Brief
List all lines in the material below that contain "atom".

Recorded data
- Opening Delimiter -

DFT results

SnLaMg [P4/nmm, #129], neutral Mg-on-Sn antisite, 24-atom host supercell; DFT-PBEsol; mean density of states in a window of roughly ±0.4 eV centred on EF 0.768 states/eV per atom
Ag2S [P212121], (100) surface, 8.8 Å film; DFT-r2SCAN; IP 5.65 eV
Ta3Nb2V2N7 [P3m1]; DFT-PBEsol; enthalpy of formation -1.30 eV atom⁻¹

- Closing Delimiter -

Reply to the exercise
SnLaMg [P4/nmm, #129], neutral Mg-on-Sn antisite, 24-atom host supercell; DFT-PBEsol; mean density of states in a window of roughly ±0.4 eV centred on EF 0.768 states/eV per atom
Ta3Nb2V2N7 [P3m1]; DFT-PBEsol; enthalpy of formation -1.30 eV atom⁻¹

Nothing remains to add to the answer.